The Cincinnati Bengals said they are satisfied with quarterback Andy Dalton. (AP)
The Cincinnati Bengals said they are satisfied with quarterback Andy Dalton. (AP)

It’s tough to be stuck in the middle at quarterback in the NFL.

The Cincinnati Bengals might be the absolute middle. Andy Dalton isn’t a bad quarterback. He has made three Pro Bowls. The Bengals are 17 games over .500 in his starts. Since his rookie season his passer rating has settled between 87.4 and 91.8 every season with one good outlier (106.2 in 2015) and one bad (83.5 in 2014). He’s not bad enough to dump, yet to this point not good enough to win big with.

Dalton is fine. And … he’s fine. Bengals fans shouldn’t feel he’s the reason they haven’t won a playoff game in forever, but they probably also dream of upgrading.

That attempt at an upgrade might not happen anytime soon, according to their director of player personnel.

Bengals still like Andy Dalton

Bengals director of player personnel Duke Tobin was asked at the Senior Bowl about Dalton, by the Cincinnati Enquirer’s Fletcher Page.

“We’re very comfortable with Andy,” Tobin told Page. “We think he’s got a number of years left. We feel like we can win with him. But with any position group, we don’t just throw away the whole draft board at a group just because we’re satisfied with who we have. We’ll evaluate them and look at them and see if there’s an opportunity to add a guy at every position.”

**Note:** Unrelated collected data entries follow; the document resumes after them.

Relaxed structures: I4/mmm TiAl3(101) on P42/mnm ZnSb2O6(100)

5 cells of TiAl3(101) on 2 of ZnSb2O6(100), with [10-1] along [010]; the film is strained by −0.3% and −2.5% in the plane and +1.1% along its normal. The learned potential PET-MAD placed the film on the substrate, for up to three pairs of terminations. DFT then relaxed up to 6 Å on each side of the interface, with the rest of the substrate held and the rest of the film rigid, and the same atoms of each slab alone.

The interface (60 Al, 96 O, 32 Sb, 20 Ti and 16 Zn atoms), relaxed in r2SCAN+rVV10:
224
Lattice="-9.3351 0 0 -4.6675 -9.299 0 0 0 46.08" pbc="T T F"
O -11.06 -6.352 6.811
O -6.393 -6.352 6.811
O -6.387 -2.947 6.812
O -1.719 -2.947 6.812
O -6.223 0 6.973
O -1.555 0 6.973
Zn -11.431 -4.649 7.65
Zn -6.763 -4.649 7.65
Sb -11.616 -7.733 7.96
Sb -6.948 -7.733 7.96
Sb -6.947 -1.567 7.959
Sb -2.28 -1.567 7.959
O -8.048 0 8.675
O -3.381 0 8.675
O -8.093 -6.296 8.753
O -3.426 -6.296 8.753
O -8.093 -3.004 8.752
O -3.425 -3.004 8.752
O -10.337 -7.722 9.424
O -5.669 -7.722 9.424
O -10.292 -4.649 9.378
O -5.625 -4.649 9.378
O -5.67 -1.575 9.425
O -1.003 -1.575 9.425
Zn -13.972 -9.297 10.312
Zn -9.304 -9.297 10.312
Sb -9.352 -6.201 10.259
Sb -4.685 -6.201 10.259
Sb -9.352 -3.096 10.258
Sb -4.685 -3.096 10.258
O -8.449 -4.648 11.13
O -3.781 -4.648 11.13
O -13.058 -7.687 11.181
O -8.39 -7.687 11.181
O -8.39 -1.61 11.18
O -3.722 -1.61 11.18
O -10.732 -6.248 11.692
O -6.064 -6.248 11.692
O -10.731 -3.051 11.694
O -6.064 -3.051 11.694
O -6.107 0.001 11.736
O -1.44 0.001 11.736
Sb -11.669 -7.74 12.61
Sb -7.001 -7.74 12.61
Zn -7.001 -4.65 12.61
Zn -2.334 -4.65 12.61
Sb -7.001 -1.559 12.61
Sb -2.334 -1.559 12.61
O -7.931 -6.259 13.54
O -3.264 -6.259 13.54
O -7.931 -3.04 13.54
O -3.264 -3.04 13.54
O -7.886 0 13.495
O -3.218 0 13.495
O -10.265 -7.689 14.014
O -5.598 -7.689 14.014
O -5.598 -1.609 14.014
O -0.93 -1.609 14.014
O -10.22 -4.65 14.06
O -5.552 -4.65 14.06
Sb -9.335 -6.208 14.944
Sb -4.668 -6.208 14.944
Sb -9.335 -3.091 14.944
Sb -4.668 -3.091 14.944
Zn -4.668 0 14.944
Zn 0 0 14.944
O -8.45 -4.65 15.829
O -3.783 -4.65 15.829
O -13.073 -7.689 15.874
O -8.405 -7.689 15.874
O -8.405 -1.609 15.874
O -3.737 -1.609 15.874
O -10.739 -6.259 16.348
O -6.071 -6.259 16.348
O -10.739 -3.04 16.348
O -6.071 -3.04 16.348
O -6.117 0 16.393
O -1.449 0 16.393
Sb -11.669 -7.74 17.278
Sb -7.001 -7.74 17.278
Zn -7.001 -4.65 17.278
Zn -2.334 -4.65 17.278
Sb -7.001 -1.559 17.278
Sb -2.334 -1.559 17.278
O -7.931 -6.259 18.208
O -3.264 -6.259 18.208
O -7.931 -3.04 18.208
O -3.264 -3.04 18.208
O -7.886 0 18.163
O -3.218 0 18.163
O -10.265 -7.689 18.682
O -5.598 -7.689 18.682
O -10.22 -4.65 18.727
O -5.552 -4.65 18.727
O -5.598 -1.609 18.682
O -0.93 -1.609 18.682
Sb -9.335 -6.208 19.612
Sb -4.668 -6.208 19.612
Sb -9.335 -3.091 19.612
Sb -4.668 -3.091 19.612
Zn -4.668 0 19.612
Zn 0 0 19.612
O -8.465 -4.65 20.538
O -3.793 -4.648 20.532
O -13.118 -7.694 20.575
O -8.433 -7.681 20.594
O -8.434 -1.62 20.6
O -3.779 -1.602 20.587
O -6.157 -9.282 20.994
O -10.76 -6.266 21.025
O -6.072 -6.204 21.037
O -10.762 -3.052 20.998
O -6.07 -3.046 21.052
O -6.141 -0.017 21.051
Sb -11.696 -7.755 21.919
Sb -6.974 -7.716 21.917
Zn -11.656 -4.649 21.942
Sb -2.312 -1.545 21.891
Zn -6.988 -4.623 21.989
Sb -6.999 -1.564 21.966
O -12.536 -9.296 22.885
O -7.798 -9.284 22.885
O -7.831 -6.278 23.003
O -3.193 -6.279 22.982
O -7.855 -3.02 23.016
O -3.141 -2.978 22.982
O -5.504 -7.722 23.243
O -0.86 -1.528 23.244
O -10.273 -7.754 23.301
O -10.085 -4.627 23.307
O -5.574 -1.584 23.399
O -5.373 -4.508 23.494
Zn -9.392 -9.283 24.029
Zn -4.71 -9.274 24.257
Sb -9.383 -6.201 24.275
Sb -4.667 -6.228 24.303
Sb -9.385 -2.977 24.296
Sb -4.524 -2.999 24.428
O -3.293 -4.887 25.403
O -8.117 -1.343 25.427
O -7.952 -4.757 25.524
O -12.859 -7.722 25.634
O -3.79 -0.298 25.741
O -7.359 -7.419 25.77
Al -6.684 -9.13 25.935
Al -6.778 -5.838 26.365
Al -2.249 -3.865 26.447
Al -6.81 -1.944 26.449
Al -11.36 -7.704 26.539
Ti -4.131 -1.798 27.035
Ti -8.84 -0.102 26.989
Ti -8.774 -7.859 27.127
Ti -4.087 -5.901 27.099
Ti -8.743 -4.011 27.135
Al -1.421 -1.922 28.002
Al -10.714 -5.759 28.125
Al -6.058 -3.941 28.089
Al -6.012 -7.7 28.24
Al -6.094 -0.23 28.234
Al -7.995 -5.832 28.929
Al -3.374 -3.904 28.903
Al -8.05 -2.038 28.92
Al -12.663 -7.668 29.018
Al -3.319 -0.199 29.041
Al -9.943 -3.893 29.84
Al -9.943 -7.635 29.898
Al -5.254 -5.767 29.889
Al -5.269 -2.092 29.876
Al -0.597 -0.238 29.917
Ti -11.865 -5.762 30.735
Ti -7.211 -3.932 30.7
Ti -2.534 -2.085 30.717
Ti -7.193 -7.633 30.753
Ti -7.201 -0.229 30.773
Al -4.458 -7.649 31.622
Al -9.137 -5.77 31.613
Al -4.462 -3.926 31.627
Al -9.128 -2.081 31.627
Al -4.464 -0.216 31.624
Al -11.069 -7.647 32.498
Al -6.402 -5.788 32.498
Al -11.069 -3.928 32.498
Al -6.402 -2.068 32.498
Al -1.734 -0.208 32.498
Al -8.357 -7.65 33.384
Al -3.69 -5.79 33.384
Al -8.357 -3.93 33.384
Al -3.69 -2.071 33.384
Al -8.357 -0.211 33.384
Ti -5.63 -7.647 34.261
Ti -10.298 -5.787 34.261
Ti -5.63 -3.928 34.261
Ti -10.298 -2.068 34.261
Ti -5.63 -0.208 34.261
Al -12.235 -7.648 35.131
Al -7.568 -5.788 35.131
Al -2.9 -3.928 35.131
Al -7.568 -2.069 35.131
Al -2.9 -0.209 35.131
Al -9.503 -7.648 36.004
Al -4.835 -5.788 36.004
Al -9.503 -3.928 36.004
Al -4.835 -2.068 36.004
Al -0.168 -0.208 36.004
Al -6.779 -7.648 36.868
Al -11.446 -5.788 36.868
Al -6.779 -3.928 36.868
Al -2.111 -2.068 36.868
Al -6.779 -0.209 36.868
Ti -4.057 -7.649 37.778
Ti -8.725 -5.789 37.778
Ti -4.057 -3.929 37.778
Ti -8.725 -2.069 37.778
Ti -4.057 -0.209 37.778
Al -10.569 -7.647 38.643
Al -5.901 -5.787 38.643
Al -10.569 -3.927 38.643
Al -5.901 -2.067 38.643
Al -1.234 -0.207 38.643
Al -7.62 -7.646 39.391
Al -2.953 -5.787 39.391
Al -7.62 -3.927 39.391
Al -2.953 -2.067 39.391
Al -7.62 -0.207 39.391

The strained slab of I4/mmm TiAl3(101) alone (60 Al and 20 Ti atoms), relaxed in r2SCAN+rVV10:
80
Lattice="-9.3351 0 0 -4.6675 -9.299 0 0 0 26.88" pbc="T T F"
Al -11.591 -7.575 6.917
Al -6.924 -5.715 6.917
Al -2.256 -3.856 6.917
Al -6.924 -1.996 6.917
Al -2.256 -0.136 6.917
Ti -8.799 -7.577 7.699
Ti -4.132 -5.717 7.699
Ti -8.799 -3.857 7.699
Ti -4.132 -1.997 7.699
Ti -8.799 -0.137 7.699
Al -6.076 -7.577 8.603
Al -10.743 -5.718 8.603
Al -6.076 -3.858 8.603
Al -1.408 -1.998 8.603
Al -6.076 -0.138 8.603
Al -12.7 -7.58 9.492
Al -8.033 -5.72 9.492
Al -3.365 -3.86 9.492
Al -8.033 -2 9.492
Al -3.365 -0.14 9.492
Al -9.974 -7.58 10.386
Al -5.306 -5.72 10.386
Al -9.974 -3.861 10.386
Al -5.306 -2.001 10.386
Al -0.639 -0.141 10.386
Ti -7.246 -7.58 11.277
Ti -11.913 -5.721 11.277
Ti -7.246 -3.861 11.277
Ti -2.578 -2.001 11.277
Ti -7.246 -0.141 11.277
Al -4.515 -7.582 12.156
Al -9.183 -5.723 12.156
Al -4.515 -3.863 12.156
Al -9.183 -2.003 12.156
Al -4.515 -0.143 12.156
Al -11.114 -7.583 13.034
Al -6.447 -5.724 13.034
Al -11.114 -3.864 13.034
Al -6.447 -2.004 13.034
Al -1.779 -0.144 13.034
Al -8.402 -7.586 13.92
Al -3.735 -5.726 13.92
Al -8.402 -3.866 13.92
Al -3.735 -2.006 13.92
Al -8.402 -0.147 13.92
Ti -5.675 -7.583 14.798
Ti -10.343 -5.723 14.798
Ti -5.675 -3.864 14.798
Ti -1.008 -2.004 14.798
Ti -5.675 -0.144 14.798
Al -12.28 -7.584 15.667
Al -7.613 -5.724 15.667
Al -2.945 -3.864 15.667
Al -7.613 -2.005 15.667
Al -2.945 -0.145 15.667
Al -9.548 -7.584 16.54
Al -4.88 -5.724 16.54
Al -9.548 -3.864 16.54
Al -4.88 -2.004 16.54
Al -0.213 -0.144 16.54
Al -6.824 -7.584 17.404
Al -11.491 -5.724 17.404
Al -6.824 -3.864 17.404
Al -2.156 -2.004 17.404
Al -6.824 -0.145 17.404
Ti -4.102 -7.585 18.314
Ti -8.77 -5.725 18.314
Ti -4.102 -3.865 18.314
Ti -8.77 -2.005 18.314
Ti -4.102 -0.145 18.314
Al -10.614 -7.583 19.18
Al -5.946 -5.723 19.18
Al -10.614 -3.863 19.18
Al -5.946 -2.003 19.18
Al -1.279 -0.143 19.18
Al -7.665 -7.582 19.927
Al -2.998 -5.723 19.927
Al -7.665 -3.863 19.927
Al -2.998 -2.003 19.927
Al -7.665 -0.143 19.927

The interface (60 Al, 96 O, 32 Sb, 20 Ti and 16 Zn atoms), relaxed in r2SCAN+rVV10:
224
Lattice="-9.3351 0 0 -4.6675 -9.299 0 0 0 46.08" pbc="T T F"
O -11.06 -6.352 6.668
O -6.393 -6.352 6.668
O -6.387 -2.947 6.669
O -1.719 -2.947 6.669
O -6.223 0 6.83
O -1.555 0 6.83
Zn -11.431 -4.649 7.507
Zn -6.763 -4.649 7.507
Sb -11.616 -7.733 7.817
Sb -6.948 -7.733 7.817
Sb -6.947 -1.567 7.816
Sb -2.28 -1.567 7.816
O -8.048 0 8.532
O -3.381 0 8.532
O -8.093 -6.296 8.611
O -3.426 -6.296 8.611
O -8.093 -3.004 8.609
O -3.425 -3.004 8.609
O -10.292 -4.649 9.235
O -5.625 -4.649 9.235
O -10.337 -7.722 9.281
O -5.669 -7.722 9.281
O -5.67 -1.575 9.282
O -1.003 -1.575 9.282
Sb -9.352 -6.201 10.116
Sb -4.685 -6.201 10.116
Sb -9.352 -3.096 10.115
Sb -4.685 -3.096 10.115
Zn -13.972 -9.297 10.169
Zn -9.304 -9.297 10.169
O -13.058 -7.687 11.038
O -8.39 -7.687 11.038
O -8.449 -4.648 10.987
O -3.781 -4.648 10.987
O -8.39 -1.61 11.037
O -3.722 -1.61 11.037
O -10.732 -6.248 11.55
O -6.064 -6.248 11.55
O -10.731 -3.051 11.551
O -6.064 -3.051 11.551
O -6.107 0.001 11.593
O -1.44 0.001 11.593
Sb -11.669 -7.74 12.468
Sb -7.001 -7.74 12.468
Zn -7.001 -4.65 12.468
Zn -2.334 -4.65 12.468
Sb -7.001 -1.559 12.468
Sb -2.334 -1.559 12.468
O -7.931 -6.259 13.398
O -3.264 -6.259 13.398
O -7.931 -3.04 13.398
O -3.264 -3.04 13.398
O -7.886 0 13.352
O -3.218 0 13.352
O -10.265 -7.689 13.871
O -5.598 -7.689 13.871
O -10.22 -4.65 13.917
O -5.552 -4.65 13.917
O -5.598 -1.609 13.871
O -0.93 -1.609 13.871
Sb -9.335 -6.208 14.801
Sb -4.668 -6.208 14.801
Sb -9.335 -3.091 14.801
Sb -4.668 -3.091 14.801
Zn -4.668 0 14.801
Zn 0 0 14.801
O -13.073 -7.689 15.731
O -8.405 -7.689 15.731
O -8.45 -4.65 15.686
O -3.783 -4.65 15.686
O -8.405 -1.609 15.731
O -3.737 -1.609 15.731
O -10.739 -6.259 16.205
O -6.071 -6.259 16.205
O -10.739 -3.04 16.205
O -6.071 -3.04 16.205
O -6.117 0 16.251
O -1.449 0 16.251
Sb -11.669 -7.74 17.135
Sb -7.001 -7.74 17.135
Zn -7.001 -4.65 17.135
Zn -2.334 -4.65 17.135
Sb -7.001 -1.559 17.135
Sb -2.334 -1.559 17.135
O -7.886 0 18.02
O -3.218 0 18.02
O -7.931 -6.259 18.065
O -3.264 -6.259 18.065
O -7.931 -3.04 18.065
O -3.264 -3.04 18.065
O -10.265 -7.689 18.539
O -5.598 -7.689 18.539
O -5.598 -1.609 18.539
O -0.93 -1.609 18.539
O -10.22 -4.65 18.584
O -5.552 -4.65 18.584
Sb -9.335 -6.208 19.469
Sb -4.668 -6.208 19.469
Sb -9.335 -3.091 19.469
Sb -4.668 -3.091 19.469
Zn -4.668 0 19.469
Zn 0 0 19.469
O -8.401 -7.7 20.36
O -8.459 -4.646 20.358
O -3.77 -4.649 20.375
O -8.399 -1.59 20.381
O -3.735 -1.625 20.396
O -13.065 -7.665 20.453
O -6.091 -6.274 20.84
O -10.704 -3.059 20.925
O -6.072 -2.989 20.885
O -1.435 -0.014 20.888
O -10.731 -9.254 21.033
O -10.674 -6.296 20.995
Sb -6.995 -7.76 21.734
Zn -7.08 -4.63 21.762
Sb -2.329 -1.565 21.772
Sb -7.019 -1.534 21.794
Sb -11.693 -7.726 21.889
Zn -11.632 -4.666 21.87
O -3.299 -0.009 22.535
O -7.951 -6.332 22.695
O -8.001 -2.94 22.736
O -7.947 -0.008 22.68
O -3.227 -2.994 22.838
O -3.245 -6.264 22.887
O -5.508 -4.646 22.918
O -5.627 -7.756 23.201
O -10.095 -4.749 23.255
O -5.694 -1.545 23.345
O -1.032 -1.488 23.267
O -10.57 -7.835 23.756
Sb -4.857 -6.176 24.095
Sb -9.42 -3.11 24.138
Sb -4.802 -3.144 24.086
Zn -9.32 -0.031 24.089
Zn -4.453 -0.032 24.075
Sb -8.984 -6.176 24.371
O -7.775 -4.491 24.829
O -7.927 -7.958 24.902
O -13.122 -7.864 25.271
O -3.745 -1.452 25.402
O -8.374 -1.377 25.414
Al -11.328 -7.779 25.464
Al -2.341 -2.228 26.22
Al -7.148 -8.134 26.449
O -2.823 -3.996 26.428
Al -6.928 -1.008 26.388
Al -7.162 -4.348 26.47
Al -9.102 -2.222 27.036
Al -4.303 -8.102 27.073
Al -4.339 -0.864 27.138
Al -9.129 -6.33 27.303
Al -4.438 -4.372 27.25
Ti -11.01 -4.405 27.99
Ti -10.891 -8.255 28.076
Ti -6.277 -6.258 28.182
Ti -1.6 -0.647 28.222
Ti -6.253 -2.617 28.279
Al -3.544 -6.334 28.928
Al -8.29 -4.375 28.939
Al -8.258 -8.19 28.983
Al -8.232 -0.684 28.962
Al -3.569 -2.521 29.06
Al -5.497 -8.114 29.911
Al -10.201 -6.3 29.854
Al -5.484 -4.448 29.942
Al -10.178 -2.57 29.871
Al -5.515 -0.706 29.938
Al -7.493 -6.279 30.738
Al -2.787 -4.445 30.739
Al -12.114 -8.15 30.753
Al -7.476 -2.575 30.766
Al -2.784 -0.692 30.786
Ti -4.722 -6.29 31.646
Ti -9.413 -4.429 31.641
Ti -9.405 -0.7 31.64
Ti -9.406 -8.141 31.659
Ti -4.732 -2.572 31.658
Al -6.671 -8.147 32.529
Al -11.339 -6.287 32.529
Al -6.671 -4.428 32.529
Al -2.004 -2.568 32.529
Al -6.671 -0.708 32.529
Al -13.286 -8.146 33.414
Al -8.618 -6.286 33.414
Al -3.951 -4.426 33.414
Al -8.618 -2.566 33.414
Al -3.951 -0.707 33.414
Al -10.573 -8.148 34.301
Al -5.906 -6.289 34.301
Al -10.573 -4.429 34.301
Al -5.906 -2.569 34.301
Al -1.238 -0.709 34.301
Ti -7.84 -8.148 35.163
Ti -3.173 -6.288 35.163
Ti -7.84 -4.428 35.163
Ti -3.173 -2.568 35.163
Ti -7.841 -0.708 35.163
Al -5.114 -8.148 36.049
Al -9.782 -6.288 36.049
Al -5.114 -4.428 36.049
Al -9.782 -2.568 36.049
Al -5.114 -0.709 36.049
Al -11.736 -8.147 36.918
Al -7.068 -6.288 36.918
Al -2.401 -4.428 36.918
Al -7.068 -2.568 36.918
Al -2.401 -0.708 36.918
Al -9.025 -8.149 37.839
Al -4.357 -6.289 37.839
Al -9.025 -4.429 37.839
Al -4.357 -2.569 37.839
Al -9.025 -0.71 37.839
Ti -6.282 -8.148 38.692
Ti -10.95 -6.289 38.692
Ti -6.282 -4.429 38.692
Ti -1.615 -2.569 38.692
Ti -6.282 -0.709 38.692
Al -12.816 -8.148 39.504
Al -8.148 -6.288 39.504
Al -3.481 -4.428 39.504
Al -8.149 -2.568 39.504
Al -3.481 -0.709 39.504

The strained slab of I4/mmm TiAl3(101) alone (60 Al and 20 Ti atoms), relaxed in r2SCAN+rVV10:
80
Lattice="-9.3351 0 0 -4.6675 -9.299 0 0 0 26.88" pbc="T T F"
Al -7.43 -8.151 6.939
Al -12.098 -6.291 6.939
Al -7.43 -4.431 6.939
Al -2.762 -2.571 6.939
Al -7.43 -0.712 6.939
Al -4.462 -8.15 7.67
Al -9.129 -6.291 7.67
Al -4.462 -4.431 7.67
Al -9.129 -2.571 7.67
Al -4.462 -0.711 7.67
Ti -10.974 -8.148 8.529
Ti -6.306 -6.288 8.529
Ti -10.974 -4.429 8.529
Ti -6.306 -2.569 8.529
Ti -1.639 -0.709 8.529
Al -8.258 -8.152 9.456
Al -3.59 -6.292 9.456
Al -8.258 -4.432 9.456
Al -3.59 -2.572 9.456
Al -8.258 -0.712 9.456
Al -5.538 -8.154 10.311
Al -10.206 -6.294 10.311
Al -5.538 -4.434 10.311
Al -10.205 -2.574 10.311
Al -5.538 -0.715 10.311
Al -12.127 -8.154 11.197
Al -7.459 -6.294 11.197
Al -2.792 -4.434 11.197
Al -7.459 -2.574 11.197
Al -2.792 -0.715 11.197
Ti -9.4 -8.154 12.072
Ti -4.733 -6.294 12.072
Ti -9.4 -4.434 12.072
Ti -4.733 -2.575 12.072
Ti -9.4 -0.715 12.072
Al -6.663 -8.155 12.953
Al -11.33 -6.295 12.953
Al -6.663 -4.435 12.953
Al -1.995 -2.575 12.953
Al -6.663 -0.715 12.953
Al -13.277 -8.153 13.838
Al -8.61 -6.293 13.838
Al -3.942 -4.434 13.838
Al -8.61 -2.574 13.838
Al -3.942 -0.714 13.838
Al -10.565 -8.156 14.725
Al -5.897 -6.296 14.725
Al -10.565 -4.436 14.725
Al -5.897 -2.576 14.725
Al -1.23 -0.717 14.725
Ti -7.832 -8.155 15.586
Ti -3.164 -6.295 15.586
Ti -7.832 -4.435 15.586
Ti -3.164 -2.576 15.586
Ti -7.832 -0.716 15.586
Al -5.106 -8.155 16.472
Al -9.774 -6.295 16.472
Al -5.106 -4.436 16.472
Al -9.774 -2.576 16.472
Al -5.106 -0.716 16.472
Al -11.727 -8.155 17.341
Al -7.06 -6.295 17.341
Al -2.392 -4.435 17.341
Al -7.06 -2.575 17.341
Al -2.392 -0.716 17.341
Al -9.017 -8.156 18.263
Al -4.349 -6.296 18.263
Al -9.017 -4.436 18.263
Al -4.349 -2.577 18.263
Al -9.017 -0.717 18.263
Ti -6.274 -8.156 19.116
Ti -10.941 -6.296 19.116
Ti -6.274 -4.436 19.116
Ti -1.606 -2.576 19.116
Ti -6.274 -0.717 19.116
Al -12.807 -8.155 19.927
Al -8.14 -6.295 19.927
Al -3.472 -4.436 19.927
Al -8.14 -2.576 19.927
Al -3.472 -0.716 19.927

So the Bengals might draft a quarterback, but it doesn’t seem to be a pressing concern. Of course, this might be a topic for coach-in-waiting Zac Taylor, who is coaching the Rams quarterbacks at the Super Bowl the next couple weeks, to weigh in on.

Dalton is 31 years old, which isn’t too young or old at quarterback. Dalton will make $33.5 million in base salary in 2019 and 2020, which is reasonable for a starting quarterback. Even his salary isn’t really remarkable in any way.

Dalton is the epitome of the status quo, and the Bengals seem fine with that.

Bengals trying to get out of a rut

It’s possible the quarterback situation was a reason the Bengals weren’t players for the top candidates this coaching cycle (though, were there really any phenomenal candidates in this thin class?). The draw of coaching Dalton isn’t nearly the same as coaching Baker Mayfield or Aaron Rodgers.

Part of the Bengals problem is they haven’t been terrible enough to tear it all down, but not good enough to win any playoff games. The Bengals haven’t won a playoff game since the end of the 1990 season. They have lost eight in a row.

Maybe Taylor, assuming the hire becomes official (after the Josh McDaniels-Colts debacle last year, you never know), can invigorate the Bengals and Dalton. But unless things change dramatically, it will be Dalton again for Cincinnati. There are worse options. There are better ones too. The Bengals are living in no-man’s land at quarterback.